EXERCISE PROMPT. List the three kinds of food places that, according to the Sachertorte article, all of the major department stores in Berlin had in them.

Music, Food and Art
Music - Food - Art #2
Tom Waits, Sachertorte, Kienholz
by Cork Marcheschi
31-Year-Cake Sachertorte
The Food
Last week I was having dinner at one of my favorite San Francisco eateries, Weird Fish. There were six of us, and it was an extra good time. The company couldn't be beat, the conversation and laughter was natural and the food is always great. We sat at a window table, watching life on 18th and Mission flow by; this is always a wonderful show.
One of the things that Weird Fish offers is a surprise dessert. They will not tell you what the dessert is - they won't even hint at it. I went for the surprise; a sweet surprise seemed to be in keeping with the enjoyment of the evening.
About ten minutes later our server showed up with a number of desserts and mine hit the table last. I couldn't see what he was holding until it left the general dimness of the room and entered the pool of light directly over the table. SACHERTORTE!!!!!!! The excitement in my voice startled the server. My experience at that moment was of 31 years collapsing into the last time I had eaten this Austrian delight.
I looked at it with mild astonishment and knew that no one else at the table would taste this dessert.
In 1978 I won the Berlin Prize (DAAD.) This is an award that brings you, and your family if you have one, to Berlin to live and work for one year. All of your expenses are paid, you have a generous stipend, an apartment, a studio and in my case I also had a German art dealer who had set up five solo museum shows in Germany and Holland. I had my first museum catalog, I also designed sets for Samuel Beckett and Robert Wilson, I went flea market shopping in Paris with Ed Kienholz, I made friends, saw the sun come up over the Berlin wall, and was treated (by the general populous) with respect as an artist (not an American experience!). All of this plus much more was cinematically zoomed into focus as I tasted the Sachertorte.
In Berlin there were three major department stores: Herte (equivalent of JC Penney), Whertheim (Macy's) and KaDeWe (Neiman Marcus + +). All of them had cafes, cafeterias and bakeries in them. The bakery at Wertheim was just inside the entrance - a round counter constructed of chrome and glass. Inside this clean and shiny ring were three German women in white uniforms and scrubbed pink skin. They were surrounded by an amazing organization of cakes, tortes, and other things sweet. Donna's (my wife at the time and still my good friend) and my attention was drawn to a perfectly round, squat and precisely frosted chocolate cake with the word "Sacher" written twelve times in a tight script. The letters descended in scale from a large S at the perimeter of the cake to a small r at the center. When the cake was cut, the relationship of the edge of each wedge was proportionate to the lettering. We had been in Berlin two days and the first Deutschmark spent was on Sachertorte! I made the universal gesture for "UHH - me want cake." As the cake was cut and removed from the hockey puck proportioned disc, a dark, dense and tightly structured core revealed itself. There was no goo or cream or other obvious layer. There was one thin vein of something that looked more like a stain than a layer of dessert spackle. If I had spent more time on dessert paleontology, I would have recognized the strata.
The same stain lay directly under the entire helmet-smooth chocolate frosting/glaze. The slice was wrapped, laid into a little coffin like box and put into a blue and gold bag with braided handles. About an hour later we were at the brand new, empty apartment on Marriannan Platz. We sat down with our Sachertorte and I noticed that the grain of the chocolate body of the cake reminded me of pressboard. I took a bite…this was the cake-torte-dessert of a dessert dream that I had never had!!!

DATASET EXTRACT.
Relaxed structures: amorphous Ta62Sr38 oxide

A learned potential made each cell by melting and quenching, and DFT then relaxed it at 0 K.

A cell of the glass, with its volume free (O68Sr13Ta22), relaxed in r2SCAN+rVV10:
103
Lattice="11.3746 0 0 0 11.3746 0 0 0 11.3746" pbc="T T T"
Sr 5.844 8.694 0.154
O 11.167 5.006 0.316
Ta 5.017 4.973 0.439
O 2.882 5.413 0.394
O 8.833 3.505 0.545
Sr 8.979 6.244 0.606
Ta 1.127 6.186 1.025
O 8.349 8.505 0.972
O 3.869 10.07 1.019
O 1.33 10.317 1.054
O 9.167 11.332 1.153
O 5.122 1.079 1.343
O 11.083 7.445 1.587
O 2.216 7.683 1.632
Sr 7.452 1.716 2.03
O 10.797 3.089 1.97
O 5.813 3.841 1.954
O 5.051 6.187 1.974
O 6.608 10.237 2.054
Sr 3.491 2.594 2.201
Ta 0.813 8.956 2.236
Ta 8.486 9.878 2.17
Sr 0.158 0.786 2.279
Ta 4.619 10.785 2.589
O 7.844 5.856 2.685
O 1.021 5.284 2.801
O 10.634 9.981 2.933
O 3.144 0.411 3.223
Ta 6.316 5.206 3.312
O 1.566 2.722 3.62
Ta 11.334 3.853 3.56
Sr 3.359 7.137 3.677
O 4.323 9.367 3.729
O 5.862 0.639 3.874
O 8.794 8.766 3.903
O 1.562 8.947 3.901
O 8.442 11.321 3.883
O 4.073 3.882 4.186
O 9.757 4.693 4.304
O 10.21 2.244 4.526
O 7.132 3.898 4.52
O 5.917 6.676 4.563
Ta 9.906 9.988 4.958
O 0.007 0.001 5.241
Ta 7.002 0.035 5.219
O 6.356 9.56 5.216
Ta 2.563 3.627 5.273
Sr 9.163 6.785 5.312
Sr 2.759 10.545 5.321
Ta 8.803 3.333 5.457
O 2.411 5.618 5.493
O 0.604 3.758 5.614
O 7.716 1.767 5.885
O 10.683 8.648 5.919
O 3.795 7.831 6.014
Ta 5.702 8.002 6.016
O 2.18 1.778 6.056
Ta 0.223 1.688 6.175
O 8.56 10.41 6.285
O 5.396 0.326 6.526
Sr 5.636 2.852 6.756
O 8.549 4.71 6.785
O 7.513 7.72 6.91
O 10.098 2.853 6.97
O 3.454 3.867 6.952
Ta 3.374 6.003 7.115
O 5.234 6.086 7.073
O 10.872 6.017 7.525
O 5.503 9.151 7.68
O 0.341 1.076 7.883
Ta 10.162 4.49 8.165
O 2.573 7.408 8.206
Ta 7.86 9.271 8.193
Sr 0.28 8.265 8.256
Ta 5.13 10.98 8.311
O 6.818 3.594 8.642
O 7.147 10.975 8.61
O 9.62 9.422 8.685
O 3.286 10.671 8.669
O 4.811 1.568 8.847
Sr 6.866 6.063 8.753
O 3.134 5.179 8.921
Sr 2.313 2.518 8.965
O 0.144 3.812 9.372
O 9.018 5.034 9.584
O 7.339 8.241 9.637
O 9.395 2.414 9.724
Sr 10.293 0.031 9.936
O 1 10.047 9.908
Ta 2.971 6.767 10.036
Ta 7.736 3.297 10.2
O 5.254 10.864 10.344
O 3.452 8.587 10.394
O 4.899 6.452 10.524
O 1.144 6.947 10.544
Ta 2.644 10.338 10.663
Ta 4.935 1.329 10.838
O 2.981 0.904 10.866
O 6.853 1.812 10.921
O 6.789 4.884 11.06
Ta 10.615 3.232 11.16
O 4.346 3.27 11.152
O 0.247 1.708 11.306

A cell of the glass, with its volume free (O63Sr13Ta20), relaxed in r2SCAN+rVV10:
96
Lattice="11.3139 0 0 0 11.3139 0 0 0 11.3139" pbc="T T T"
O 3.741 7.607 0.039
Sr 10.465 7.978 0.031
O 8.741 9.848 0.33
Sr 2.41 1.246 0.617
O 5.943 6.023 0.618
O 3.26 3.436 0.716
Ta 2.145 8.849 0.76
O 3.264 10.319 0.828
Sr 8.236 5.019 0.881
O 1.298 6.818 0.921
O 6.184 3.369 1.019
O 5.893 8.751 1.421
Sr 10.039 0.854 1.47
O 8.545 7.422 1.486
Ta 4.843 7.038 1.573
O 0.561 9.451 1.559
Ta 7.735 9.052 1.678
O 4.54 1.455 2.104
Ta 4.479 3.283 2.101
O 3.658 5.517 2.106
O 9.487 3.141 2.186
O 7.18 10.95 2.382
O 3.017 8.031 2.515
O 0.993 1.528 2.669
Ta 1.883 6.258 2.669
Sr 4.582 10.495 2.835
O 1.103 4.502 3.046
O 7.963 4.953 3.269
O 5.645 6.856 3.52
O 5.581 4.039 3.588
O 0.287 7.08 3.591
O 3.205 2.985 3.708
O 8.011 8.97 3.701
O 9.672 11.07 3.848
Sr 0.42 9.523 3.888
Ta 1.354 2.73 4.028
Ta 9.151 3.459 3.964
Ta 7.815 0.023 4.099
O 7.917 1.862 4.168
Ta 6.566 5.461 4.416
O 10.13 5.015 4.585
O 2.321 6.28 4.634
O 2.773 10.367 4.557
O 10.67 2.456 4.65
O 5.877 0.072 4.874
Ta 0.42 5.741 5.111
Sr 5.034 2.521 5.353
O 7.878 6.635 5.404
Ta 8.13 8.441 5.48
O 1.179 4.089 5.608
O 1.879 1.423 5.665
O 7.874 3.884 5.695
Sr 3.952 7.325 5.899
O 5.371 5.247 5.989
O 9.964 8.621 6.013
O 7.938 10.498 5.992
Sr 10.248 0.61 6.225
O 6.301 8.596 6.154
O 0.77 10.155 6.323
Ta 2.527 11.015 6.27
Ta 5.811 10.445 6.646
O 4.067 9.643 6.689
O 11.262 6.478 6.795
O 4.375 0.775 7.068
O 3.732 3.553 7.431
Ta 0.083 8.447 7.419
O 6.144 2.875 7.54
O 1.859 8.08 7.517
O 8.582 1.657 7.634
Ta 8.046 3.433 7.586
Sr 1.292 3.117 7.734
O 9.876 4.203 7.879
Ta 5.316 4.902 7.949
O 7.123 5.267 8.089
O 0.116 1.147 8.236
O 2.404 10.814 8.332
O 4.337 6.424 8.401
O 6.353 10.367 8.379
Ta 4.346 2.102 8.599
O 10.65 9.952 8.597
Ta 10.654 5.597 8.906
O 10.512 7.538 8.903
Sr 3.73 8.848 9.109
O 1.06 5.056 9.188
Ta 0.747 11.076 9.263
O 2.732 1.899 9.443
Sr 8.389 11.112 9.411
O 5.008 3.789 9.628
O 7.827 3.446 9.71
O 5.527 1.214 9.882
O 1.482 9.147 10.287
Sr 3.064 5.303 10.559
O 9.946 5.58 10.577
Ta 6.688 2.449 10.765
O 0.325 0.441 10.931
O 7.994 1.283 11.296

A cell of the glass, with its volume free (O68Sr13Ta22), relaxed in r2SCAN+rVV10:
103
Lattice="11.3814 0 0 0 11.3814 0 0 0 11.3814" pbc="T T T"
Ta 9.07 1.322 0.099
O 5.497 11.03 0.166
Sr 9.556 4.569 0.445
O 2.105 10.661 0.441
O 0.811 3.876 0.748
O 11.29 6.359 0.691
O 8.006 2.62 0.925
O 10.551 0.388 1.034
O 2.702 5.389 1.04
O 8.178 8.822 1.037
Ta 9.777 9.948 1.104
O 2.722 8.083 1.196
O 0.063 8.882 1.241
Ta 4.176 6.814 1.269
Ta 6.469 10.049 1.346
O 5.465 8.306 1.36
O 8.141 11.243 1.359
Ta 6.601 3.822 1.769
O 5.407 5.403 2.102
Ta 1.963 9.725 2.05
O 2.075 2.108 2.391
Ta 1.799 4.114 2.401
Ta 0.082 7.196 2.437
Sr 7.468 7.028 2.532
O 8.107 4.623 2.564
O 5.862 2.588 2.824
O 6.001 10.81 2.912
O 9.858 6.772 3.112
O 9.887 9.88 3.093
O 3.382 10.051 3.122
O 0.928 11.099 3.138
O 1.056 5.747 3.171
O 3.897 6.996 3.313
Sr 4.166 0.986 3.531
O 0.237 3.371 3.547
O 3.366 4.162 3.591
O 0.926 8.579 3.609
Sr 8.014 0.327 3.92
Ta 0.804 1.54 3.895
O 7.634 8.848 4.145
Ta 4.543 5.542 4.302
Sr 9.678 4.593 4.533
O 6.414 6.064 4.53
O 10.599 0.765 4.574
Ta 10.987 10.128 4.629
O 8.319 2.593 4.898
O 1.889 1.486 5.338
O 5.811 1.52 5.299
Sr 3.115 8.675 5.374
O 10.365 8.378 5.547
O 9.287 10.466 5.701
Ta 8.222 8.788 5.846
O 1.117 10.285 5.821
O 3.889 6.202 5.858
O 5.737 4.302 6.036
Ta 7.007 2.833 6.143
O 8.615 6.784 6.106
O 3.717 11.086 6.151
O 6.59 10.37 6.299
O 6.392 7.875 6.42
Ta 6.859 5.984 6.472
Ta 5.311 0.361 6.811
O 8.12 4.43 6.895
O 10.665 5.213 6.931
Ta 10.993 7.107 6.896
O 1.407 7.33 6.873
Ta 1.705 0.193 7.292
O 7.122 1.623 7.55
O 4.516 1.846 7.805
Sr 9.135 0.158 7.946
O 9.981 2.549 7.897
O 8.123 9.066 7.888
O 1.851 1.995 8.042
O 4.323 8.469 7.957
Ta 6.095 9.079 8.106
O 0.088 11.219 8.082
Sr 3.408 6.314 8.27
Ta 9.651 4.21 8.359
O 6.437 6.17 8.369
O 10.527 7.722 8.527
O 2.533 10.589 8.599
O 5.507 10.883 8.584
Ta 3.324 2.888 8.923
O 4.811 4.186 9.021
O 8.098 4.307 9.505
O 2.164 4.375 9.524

RESPONSE TO THIS EXERCISE. Cafes, cafeterias and bakeries.